Quantum Engineering of a Low-Entropy Gas of Heteronuclear Bosonic Molecules in an Optical Lattice

TL;DR

This paper presents a versatile method for creating low-entropy, ultracold heteronuclear molecules in an optical lattice, enabling advanced quantum many-body physics experiments with long-range interactions.

Contribution

It introduces a novel technique for mixing two-species quantum gases in an optical lattice to produce high-filling, low-entropy heteronuclear molecules.

Findings

Achieved over 30% lattice filling fraction of RbCs molecules.

Produced a dense sample of more than 5000 ultracold molecules.
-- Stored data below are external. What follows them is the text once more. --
First-principles data

amorphous InGaZnO4 (cooled at 270 K/ps), O atom (bonded to 1 In and 2 Ga; 3.19 Å from the defect) at an O vacancy (charge 0; the missing O was bonded to 2 In and 1 Ga; nearest metals Ga at 1.6 Å, In at 1.7 Å, In at 2.5 Å, In at 3.5 Å and In at 3.5 Å); LAK on r²SCAN geometries (remark: such values missed their lab check; a learned potential made the glass); C_Q (e²qQ/h) of ¹⁷O 5.74 MHz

First-principles data

| Compound | Space group | System | Functional | Result |
|---|---|---|---|---|
| monoclinic MnPdS₃Se | #8 | +1.6% uniaxial strain along [010], other dimensions held | PBEsol+DMFT | largest lasting moment of a d shell in the paramagnet 3.239 μB; largest instantaneous moment of a d shell 3.468 μB |
| MnRu2Ga | R-3m | -0.75% biaxial strain in the (10-10) plane | PBEsol+DMFT | largest lasting moment of a d shell in the paramagnet 2.817 μB; largest instantaneous moment of a d shell 3.148 μB |
| monoclinic tin chromium sulfide Sn₂Cr₃S₈ | #12 | on the lattice of Sn2Cr3Se8 | PBEsol+DMFT | largest lasting moment of a d shell in the paramagnet 3.170 μB; largest instantaneous moment of a d shell 3.402 μB |
| orthorhombic BaS₃V | - | - | PBEsol+DMFT | largest lasting moment of a d shell in the paramagnet 0.698 μB; largest instantaneous moment of a d shell 1.824 μB; mass enhancement of the quasiparticles 1.672 |
| Ca2ScMoO6 | C2/m | - | PBEsol+DMFT | largest lasting moment of a d shell in the paramagnet 0.705 μB; largest instantaneous moment of a d shell 1.635 μB; mass enhancement of the quasiparticles 1.860 |
| monoclinic tin vanadium telluride SnV₂Te₄ | #12 | - | PBEsol+DMFT | largest lasting moment of a d shell in the paramagnet 0.656 μB; largest instantaneous moment of a d shell 2.042 μB; mass enhancement of the quasiparticles 1.575 |
| CrHf2NbN4 | C2/m | on the lattice of CrTi2NbN4 | PBEsol+DMFT | largest lasting moment of a d shell in the paramagnet 0.909 μB; largest instantaneous moment of a d shell 1.970 μB; mass enhancement of the quasiparticles 1.877 |
| orthorhombic molybdenum tin telluride MoSnTe₄ | #36 | - | PBEsol+DMFT | largest lasting moment of a d shell in the paramagnet 0.834 μB; largest instantaneous moment of a d shell 1.911 μB |
| monoclinic cesium titanium selenide CsTiSe₂ | #15 | -2% biaxial strain in the (100) plane | PBEsol+DMFT | largest lasting moment of a d shell in the paramagnet 0.697 μB; largest instantaneous moment of a d shell 1.571 μB; mass enhancement of the quasiparticles 2.199 |
| monoclinic Co-Ni-Pt-Al compound CoNi₂Pt₃Al₆ | #6 | - | PBEsol+DMFT | largest lasting moment of a d shell in the paramagnet 0.395 μB; largest instantaneous moment of a d shell 1.367 μB; mass enhancement of the quasiparticles 1.302 |
| Mg2Y2MnS6 | C2/m | on the lattice of Mg2Sc2MnS6 | PBEsol+DMFT | largest lasting moment of a d shell in the paramagnet 4.732 μB; largest instantaneous moment of a d shell 4.760 μB |
| orthorhombic lanthanum iron iridium silicide LaFeIrSi₂ | #22 | F222 order | PBEsol+DMFT | largest lasting moment of a d shell in the paramagnet 0.223 μB; largest instantaneous moment of a d shell 1.707 μB; mass enhancement of the quasiparticles 1.196 |
| orthorhombic Mo-Au compound Mo₃Au₅ | #65 | at 6 GPa | PBEsol+DMFT | largest lasting moment of a d shell in the paramagnet 0.544 μB; largest instantaneous moment of a d shell 1.915 μB; mass enhancement of the quasiparticles 1.276 |
| orthorhombic Ru-Rh-Co compound RuRhCo₆ | #25 | -1% biaxial strain in the (001) plane | PBEsol+DMFT | largest lasting moment of a d shell in the paramagnet 0.751 μB; largest instantaneous moment of a d shell 1.621 μB; mass enhancement of the quasiparticles 1.974 |
| monoclinic cesium chromium selenide CsCr₅Se₈ | #12 | at 1.5 GPa | PBEsol+DMFT | largest lasting moment of a d shell in the paramagnet 3.192 μB; largest instantaneous moment of a d shell 3.404 μB |
| orthorhombic Co-Cu-Al compound Co₃CuAl₄ | #47 | on the lattice of Rh3CuAl4 | PBEsol+DMFT | largest lasting moment of a d shell in the paramagnet 0.378 μB; largest instantaneous moment of a d shell 1.394 μB; mass enhancement of the quasiparticles 1.679 |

DFT results

## (10-10)-oriented Sc6ZnTe2 surface (P-62m), 13.3-Å-thick slab
HISS results
work function: 3.33 eV

## (110)-oriented Sc3Ir2Cu surface (P4/mmm), 6.7-Å-thick slab
r2SCAN+D3(BJ)+SOC results
work function: 3.95 eV

## MoReSe4 (Pmmn), 2D sheet, layer count 2
LDA results
work function: 4.46 eV

## (10-10)-oriented CaHgSn surface (P6_3mc), 8.3-Å-thick slab
HSE06 results
work function: 3.97 eV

Simulation summary

monoclinic Sn3Ge3Se3STe2 [Cm, no. 8] | SOGGA | E_f: -0.29 eV per atom
tetragonal TaPt2Ag [I4/mmm, no. 139] | HSE06 | K_0: 244 GPa
NbPt3 [Pm-3m], on the lattice of NbCo3 | N12 | density of states within about 0.2 eV of the Fermi energy: 0.966 states/eV per atom | mean Fermi velocity ⟨v_F⟩: 3.516 10⁵ m/s
tetragonal Ba2IrO4 [I4/mmm, no. 139], [110] axis strained by -1.5%, remaining dimensions unchanged | r2SCAN (remark: without LO-TO splitting) | maximum zone-center phonon frequency (no LO-TO splitting): 592 1/cm
In3BN3P [P3m1], +2% biaxial strain in the (11-20) plane | HSE06 | volume: 15.1 Å³/atom
tetragonal CdInAlSe4 [I-4, no. 82] | WC (remark: doubtful: it includes the strain energy of another functional's geometry) | E_f: -0.65 eV per atom
η-Hf3N2 [R-3m] | rVV10 | E_f: -1.45 eV per atom
Ti2Pt [C2/m] | vdW-DF-cx | density of states within about 0.4 eV of the Fermi energy: 0.742 states/eV per atom
hexagonal BaSiTeO6 [P-6c2, no. 188] | SevenNet-l3i5 (machine-learned potential) | G_H: 47.55 GPa | Young's modulus E in the Hill approximation: 123.3 GPa | single-crystal elastic constant C11: 226.4 GPa | single-crystal elastic constant C12: 105.3 GPa | single-crystal elastic constant C13: 45.48 GPa | single-crystal elastic constant C33: 126.9 GPa
trigonal MgSrAu2Zn2 [P-3m1, no. 164] | r2SCAN | volume: 21.1 Å³/atom
AlB2N3 [I-4m2] | r2SCAN (remark: without LO-TO splitting) | maximum zone-center phonon frequency (no LO-TO splitting): 1128 1/cm
monoclinic MgCdZnSe2S [C2, no. 5] | r2SCAN | ρ_calc: 4.401 g/cm³ | avg. NN distance r_NN: 2.463 angstrom | unit-cell parameter a: 5.807 angstrom | lattice parameter b: 17.57 angstrom | lattice parameter c: 5.801 angstrom | angle between the a and c axes of the conventional cell: 90.14 °
MoO3-II | r2SCAN+rVV10 | calculated VBM–CBM gap: 2.33 eV; vs experiment: MoO3 (Pnma): band gap = 2.9 eV
Ga5PAs4 [I-4m2], -1.6% biaxial strain in the (001) plane | DD-RSH-CAM | calculated VBM–CBM gap: 1.71 eV; vs experiment: unstrained GaP0.2As0.8 (alloy, F-43m): band gap = 1.65 eV (300 K, direct, electroreflectance)
monoclinic FrCs2I3Cl6 [C2/m, no. 12] | r2SCAN | E_f: -1.37 eV per atom
trigonal Mg3Cd3Se5Te [P3m1, no. 156], under uniaxial strain of -1.6% in the [0001] direction | LDA (remark: doubtful: the cell isn't fully relaxed) | calculated VBM–CBM gap: 0.40 eV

First-principles data

Task: estimate the PET-MAD-S 1.6 (machine-learned potential) result for the (11-20) face of In3AlP4 [P3m1, no. 156] (6.1 Å film).
Answer: surface energy σ 0.7 J m⁻²

Task: estimate the DFT-PBE result for the (10-10) surface of MgS [P63mc] (7.0 Å film).
Answer: surface energy σ 0.6 J m⁻²

Task: estimate the DFT-PBEsol result for the (010) surface of HfTiO4 [P21/m] (3.8 Å film).
Answer: surface energy σ 0.5 J m⁻²

Q: What does WC give for the (001) face of cadmium oxide (CdO) [Fm-3m, no. 225] (4.7 Å film) (remark: doubtful: it includes the strain energy of another functional's geometry)?
A: The surface energy σ is 0.7 J m⁻².
Experimentally, CdO (Fm-3m) has a mean surface energy of 0.5 J/m² (rough surface enthalpy from heat of dissolution of powder, heat of solution calorimetry).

{"compound": "a-SiO2 (4.1 OH/nm²)", "system": "reaction O-H* + TaCl5 → O-TaCl4* + HCl at a full inhibitor layer of (dimethylamino)trimethylsilane (bound by SiMe3(NMe2) + H* → SiC3H9* + C2H7N; 2.8 per nm²), 1.45 nm² surface unit cell, gas-phase pressure of 10 Pa", "method": "transition-state theory on HSE06-D3(BJ)//r²SCAN+rVV10", "remark": "not checked against measurements; one patch of a glass that a learned potential made; the slab has a lower form; with estimated vibrations", "base-10 logarithm of the per-site net rate in s⁻¹ at 250 °C, assuming no competing reactions": -14.4, "base-10 logarithm of the per-site net rate in s⁻¹ at 400 °C, assuming no competing reactions": -10.9, "base-10 logarithm of the per-site net rate in s⁻¹ at 550 °C, assuming no competing reactions": -8.6}
{"compound": "a-HfO2 (6.7 OH/nm²)", "system": "reaction O-H* + HfCp2Cl2 → O-Hf(C5H5)2Cl* + HCl (HfCp2Cl2 = dichlorobis(cyclopentadienyl)hafnium) at a full inhibitor layer of acetic acid (bound by AcOH + OH* → C2H3O2* + H2O; 6.7 per nm²), less one molecule per cell,, 1.19 nm² surface unit cell, gas-phase pressure of 10 Pa", "method": "transition-state theory on ωB97M-V//r²SCAN+rVV10", "remark": "not checked against measurements; a lower path may exist; a surface atom is drawn up, over an unknown barrier; an unconfirmed saddle; one patch of a glass that a learned potential made; with estimated vibrations", "base-10 logarithm of the per-site net rate in s⁻¹ at 150 °C, assuming no competing reactions": -12.5, "base-10 logarithm of the per-site net rate in s⁻¹ at 250 °C, assuming no competing reactions": -10.2, "base-10 logarithm of the per-site net rate in s⁻¹ at 350 °C, assuming no competing reactions": -8.6}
TiSi2O6 [C2/c]; DD-r2SCANH; computed electronic band gap 6.82 eV
AgMn12Se12At [P1]; HSE; computed electronic band gap 2.67 eV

When half-Heusler TiRhSb is calculated with r²SCAN, the relative energy of the PbFCl-type structure is 261 meV atom⁻¹.
We ran MS2 on LiPtBi (space group F-43m) (type: PbFCl) and found that its relative energy of the PbFCl-type structure is -31 meV atom⁻¹.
Computed values

Q: What does PET-MAD-S 1.6 (machine-learned potential) give for In5NP2As2 in R3m, #160 (remark: without LO-TO splitting)?
A: The highest optical phonon frequency at Γ is 521 cm^-1.

Task: estimate the PBEsol result for HfZrSe4 in R-3m, #166 (+0.5% biaxial strain parallel to (0001)).
Answer: ε⊥ (normal to the (0001) plane) -0.316 %

Task: estimate the LDA result for Pb2TiVO6 in P4/mmm.
Answer: net spin moment 0.07 μ_B/atom

Task: estimate the PBEsol result for W7Nb in P-4m2.
Answer: crystal density 17.74 g/cm^3, mean distance to the closest neighbouring atom 2.596 Å, cell length a 5.061 Å, lattice parameter c 5.042 Å and average distance from the Nb site to its 14 nearest neighbors 2.938 Å

Q: What does PBE give for NaCu7O4 in C2/m (+4.5% shear strain between [010] and [001])?
A: The E_strain is 0.494 meV/atom and the shearing stress (τ) is 0.292 GPa.

Task: estimate the PBEsol result for half-Heusler LiMgP in F-43m (+0.5% uniaxial strain along [110]).
Answer: cell volume per atom 17.8 Å³/atom

Task: estimate the PBE result for Hf5C2N3 in I4/mmm, #139.
Answer: enthalpy of formation -1.60 eV/atom

Task: estimate the r2SCAN result for BaSrHfZrO6 in Pmmm, #47.
Answer: CBM effective mass 0.51 m₀

As measured, MgSnN2 (alloy, Fm-3m) has a band gap of 2.3 eV.
Task: estimate the HSE06 result for MgSnN2 in P3m1, #156.
Answer: calculated Eg 0.63 eV

Q: What does PET-OMat-S (machine-learned potential) give for PbGeI4 in C2/m, #12?
A: The enthalpy of formation is -0.43 eV/atom.

Task: estimate the GLLB-SC result for InGa2P3 in P3m1, #156 (+1% biaxial strain parallel to (0001)).
Answer: CBM effective mass 0.12 m₀

Task: estimate the r2SCAN+D3(BJ) result for WReS4 in Cm, #8 (+1.5% biaxial strain parallel to (100)).
Answer: cell volume per atom 18.2 Å³/atom

Q: What does HSE06 give for GdGaO3 in C2/m, #12?
A: The net spin moment is 1.40 μ_B/atom.

Task: estimate the PET-OMat-S (machine-learned potential) result for Sc3PbC in Pm-3m, #221.
Answer: VRH shear modulus G 76.32 GPa, VRH Young's modulus 180.9 GPa, elastic constant C11 208.8 GPa, elastic constant C12 39.14 GPa, elastic constant C44 71.11 GPa and Poisson's ratio from the Hill-averaged bulk and shear moduli 0.185

Task: estimate the rSCAN result for an ultrathin sheet of MoReTe4.
Answer: density of electronic states g(E) within roughly 0.2 eV on either side of the Fermi level 0.332 states/eV per atom

Task: estimate the revTPSS result for Sn2MgS3 in P4/nmm, #129 (remark: doubtful: it includes the strain energy of another functional's geometry).
Answer: enthalpy of formation -0.64 eV/atom

Q: What does r2SCAN give for CoNi3Si8 in Pmmm, #47 (+1.5% biaxial strain parallel to (001))?
A: The density of electronic states g(E) within roughly 0.4 eV on either side of the Fermi level is 0.174 states/eV per atom and the average in-plane stress (σxx + σyy)/2 (tensile > 0) is 5.037 GPa.

Q: What does rev-vdW-DF2 give for Zn3H4O5 in P-3m1?
A: The elastic constant C33 is 80.27 GPa, the elastic constant C44 is 21.66 GPa and the Poisson's ratio from the Hill-averaged bulk and shear moduli is 0.298.

Task: estimate the r2SCAN+rVV10 result for ScInN2 in C2/m.
Answer: calculated Eg 1.86 eV

Q: What does LDA give for a sheet of Sc2Sb2SeS3Te2?
A: The calculated Eg is 1.38 eV.

Task: estimate the PBE result for Ca3Mn2O7 in Cmcm (-2.4% uniaxial strain along [001]).
Answer: CBM effective mass 1.01 m₀

Task: estimate the PW91 result for a sheet of CoCl2 (-1.5% uniaxial strain along a shortest lattice vector).
Answer: maximum spin magnetic moment on a single atom 2.510 μB, E_strain 0.789 meV/atom and σ2D (uniaxial, tensile positive) -0.467 N/m

Task: estimate the PBE result for Pb2SnZrO6 in Fm-3m, #225.
Answer: enthalpy of formation -1.90 eV/atom

Task: estimate the r2SCAN result for Ca2SO in P4/mmm, #123.
Answer: calculated Eg 2.75 eV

Demonstrated efficient atom pairing via superfluid-to-Mott insulator transitions.

Abstract

We demonstrate a generally applicable technique for mixing two-species quantum degenerate bosonic samples in the presence of an optical lattice, and we employ it to produce low-entropy samples of ultracold 87Rb133Cs Feshbach molecules with a lattice filling fraction exceeding 30%. Starting from two spatially separated Bose-Einstein condensates of Rb and Cs atoms, Rb-Cs atom pairs are efficiently produced by using the superfluid-to-Mott insulator quantum phase transition twice, first for the Cs sample, then for the Rb sample, after nulling the Rb-Cs interaction at a Feshbach resonance's zero crossing. We form molecules out of atom pairs and characterize the mixing process in terms of sample overlap and mixing speed. The dense and ultracold sample of more than 5000 RbCs molecules is an ideal starting point for experiments in the context of quantum many-body physics with long-range dipolar interactions.